Recently, Chinese officials have been issuing warnings about diplomatic trouble
if the Nobel Peace Prize, due to be announced on October 8th, goes to the
charter's organiser, Liu Xiaobo. Mr Liu, who is the bookies' favourite to win
the award, is serving an 11-year jail term for his role. On September 28th, a
Chinese foreign-ministry spokeswoman said his acts were “completely contrary to
the aspirations of the Nobel Peace Prize”.
China's strong
economic performance during the global financial crisis has been a morale
booster to conservatives. In a veiled demonstration that China has its own
values, the authorities in Beijing this week staged the capital's first
large-scale celebrations of Confucius's birthday (his 2,561st) since Communist
Party rule began. Conservatives like to contrast what they see as a Confucian
stress on social harmony and moral rectitude with the West's emphasis on
individual rights.
But the rival
camps are still at daggers drawn. Liberals see the prime minister, Wen Jiabao,
as a champion of universal values. In November 2008 an article posted on
Guangdong newspaper websites named both Mr Wen and President Hu Jintao as
supporters of the notion. Neither man has used the term pushi jiazhi publicly,
but the liberals' case for Mr Wen, at least, is a strong one.

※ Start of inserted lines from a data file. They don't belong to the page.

1. otherwise H-covered Si(001)-(2×1) with SB steps (rebonded), reaction GeH4(g) → GeH3* + H* (dissociative adsorption) at two neighbouring rebonded atoms at a step's foot (bare Ge and bare Ge), lateral cell area of 4.73 nm²: r²SCAN+rVV10 d(Ge–Ge) at the TS (bond formed) 3.17 Å, R(H-Ge) in the transition-state geometry, new bond 1.89 Å, R(Ge-H) in the transition-state geometry, bond broken 1.67 Å, minimum possible magnitude of the imaginary frequency at the saddle point 62 cm-1
2. clean Ge(001)-2×1, reaction Ge2H6(g) → Ge2H5* + H* (dissociative adsorption) at neighbouring atoms of two dimers in one row (bare Ge and bare Ge), 2.56 nm² cell: r²SCAN+rVV10 d(Ge–Ge) at the TS (bond formed) 2.91 Å, R(H-Ge) in the transition-state geometry, new bond 1.82 Å, R(Ge-H) in the transition-state geometry, bond broken 1.77 Å, minimum possible magnitude of the imaginary frequency at the saddle point 170 cm-1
Computed values

We ran DFT-LDA on GeMoSi(100) in I4mm (8.2 Å thick) (remark: doubtful: it includes the strain energy of another functional's geometry) and found that its surface energy per unit area is 2.6 J/m^2.
When a (11$\bar{2}$0)-oriented surface of LuF$_{3}$ (lutetium fluoride) in P$\bar{3}$m1 (5.8 Å thick) is calculated with GGA-PBE, the surface energy per unit area is 0.5 J/m^2.
When N substituting for O in CrReO4 in P-43m (6.25% N) is calculated with GGA-PBEsol (remark: doubtful: the moment doesn't fit the electron count, so bands are partly filled on this k-mesh), the total spin moment m$_{s}$ of the cell is 18.69 Bohr magnetons and the maximum site-projected spin moment is 2.896 Bohr magnetons.
We ran GGA-PBEsol on CoGePtSi(110) in P4mm (4.6 Å thick) and found that its surface energy per unit area is 1.1 J/m^2.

Calculated properties

We ran vdW-DF-cx on GeBiSbSe4 [I-4m2, No. 119] and found that its volume is 27.2 Å³ per atom.
We ran MACE-MPA-0 (machine-learned potential) on Cu2BaGeO4 [P-3m1, No. 164] and found that its lowest optical phonon at the zone centre (negative if imaginary) is -197.1 cm⁻¹.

- 3R-AgGaO₂: vdW-DF2 average electron effective mass 0.34 m_e
- orthorhombic KNb₂O₆Rb (space group Amm2, No. 38), 2 + 2 superlattice: DFT (PBEsol) average electron effective mass 0.51 m_e
- monoclinic Ba₂BiH₂Mg₂Sb (space group P2₁/m, No. 11), 2 + 2 superlattice: hybrid DFT (HSE06) (remark: doubtful) average electron effective mass 0.32 m_e
- rutile O₂Sn: SCAN+rVV10 average electron effective mass 0.21 m_e [experiment: electron mass = 0.3 m_e (density-of-states)]
- monoclinic Ca₆S₅ (space group C2/m, No. 12): DFT (PBEsol) (remark: doubtful: the gap is so narrow that the bands may be inverted) average electron effective mass 0.59 m_e
- GeSeS (space group Pc), 1 + 1 superlattice: rev-vdW-DF2 average electron effective mass 0.54 m_e
- chalcopyrite ZnSnAs2 (space group I-42d): DFT (r2SCAN) average electron effective mass 0.02 m_e
- tetragonal BaF₂PbSb₂Zn₂ (space group P4mm, No. 99), 1 + 1 superlattice: DFT (r2SCAN) (remark: doubtful: the gap is so narrow that the bands may be inverted) average electron effective mass 0.17 m_e
- rhombohedral HNbSe₂ (space group R3m, No. 160): SCAN+rVV10 average electron effective mass 0.60 m_e
- monoclinic CClLaN₂ (space group P2₁/m, No. 11): DFT (r2SCAN) (remark: doubtful) average electron effective mass 2.21 m_e
- monoclinic GaNb₂O₈Sc (space group P2, No. 3), 1 + 1 superlattice: DFT (LDA) average electron effective mass 1.70 m_e
- beta-cristobalite O₂Si (space group I4̄2d, No. 122): DFT (r2SCAN) average electron effective mass 0.55 m_e [experiment: O2Si (amorphous): electron mass = 0.5 m_e (film, tunnelling effective mass, thermally grown thin oxide, Fowler-Nordheim tunnelling)]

DFT results

We ran r2SCAN + transition-state theory with a kT/h prefactor on an O_3≡Si• defect near the SiO2/Si(001) interface (model 2) (2.6 Å into the amorphous SiO2 from interface 1, total charge 0, reaction: Si-H + NH3 → Si-NH2 + H2) (remark: one path at one site in one model; not checked against measurements) and found that its log10 of the zero-point-corrected forward rate per second (at 125 °C) is -12.5, its log10 of the zero-point-corrected forward rate per second (at 400 °C) is -1.9, its log10 of the zero-point-corrected reverse rate per second (at 125 °C) is -17.8 and its log10 of the zero-point-corrected reverse rate per second (at 400 °C) is -5.0.
We ran r2SCAN meta-GGA on a Sn_Si center in 4H-SiC (4H polytype, hexagonal (h) Si site, neutral) and found that its displacement of Sn from the lattice site is 0.01 Å.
Calculated properties

Sc6Mg2N (space group Fm-3m) / DFT-r2SCAN / 3d orbital population per Sc atom (occupied states) 1.9 / centroid of the occupied Sc 3d PDOS (EF = 0) -1.10 eV / 2p orbital population per N atom (occupied states) 4.3 / centroid of the occupied N 2p PDOS (EF = 0) -4.69 eV
Mg3Ag4 (space group I4/mmm) / DFT-r2SCAN / shortest Mg–Ag bond length 2.83 Å
AlSnO3 (space group P-31m) / DFT-r2SCAN / cell volume per atom 14 Å³ per atom
Rb2Ti4H3F21 (space group P-1) / DFT-r2SCAN / 4p orbital population per Rb atom (occupied states) 6.0 / centroid of the occupied Rb 4p PDOS (E_VBM = 0) -5.79 eV / 3d orbital population per Ti atom (occupied states) 1.7 / centroid of the occupied Ti 3d PDOS (E_VBM = 0) -2.56 eV / 1s orbital population per H atom (occupied states) 0.2 / centroid of the occupied H 1s PDOS (E_VBM = 0) -4.59 eV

He wrote in 2007
that “science, democracy, rule of law, freedom and human rights are not unique
to capitalism, but are values commonly pursued by mankind over a long period of
history.” An appeal by Mr Wen in late August for political reform has prompted
a slew of veiled responses in the conservative media, castigating Western-style
democracy.
Conservatives
claim support from the party's publicity department, which controls the media
in Beijing. They were encouraged by a speech on September 1st by Vice-President
Xi Jinping, who is all but certain to take over from Mr Hu as party chief in
2012 and as president a year later. Mr Xi's speech was peppered with references
to values, but did not come close to suggesting that any were universal. He
cited the examples of several ordinary party members who, by devoting themselves
to its interests, had answered “the basic question of what the main goals and
highest values are for a communist”. A Chinese scholar with close ties to
conservative officials says there are divisions among top leaders over
universality.
They have certainly
vacillated. The government's first white paper on democracy in China, in 2005,
began: “Democracy is an outcome of the development of political civilisation of
mankind. It is also the common desire of people all over the world”. A drafter
says he now believes those words were “inappropriate”.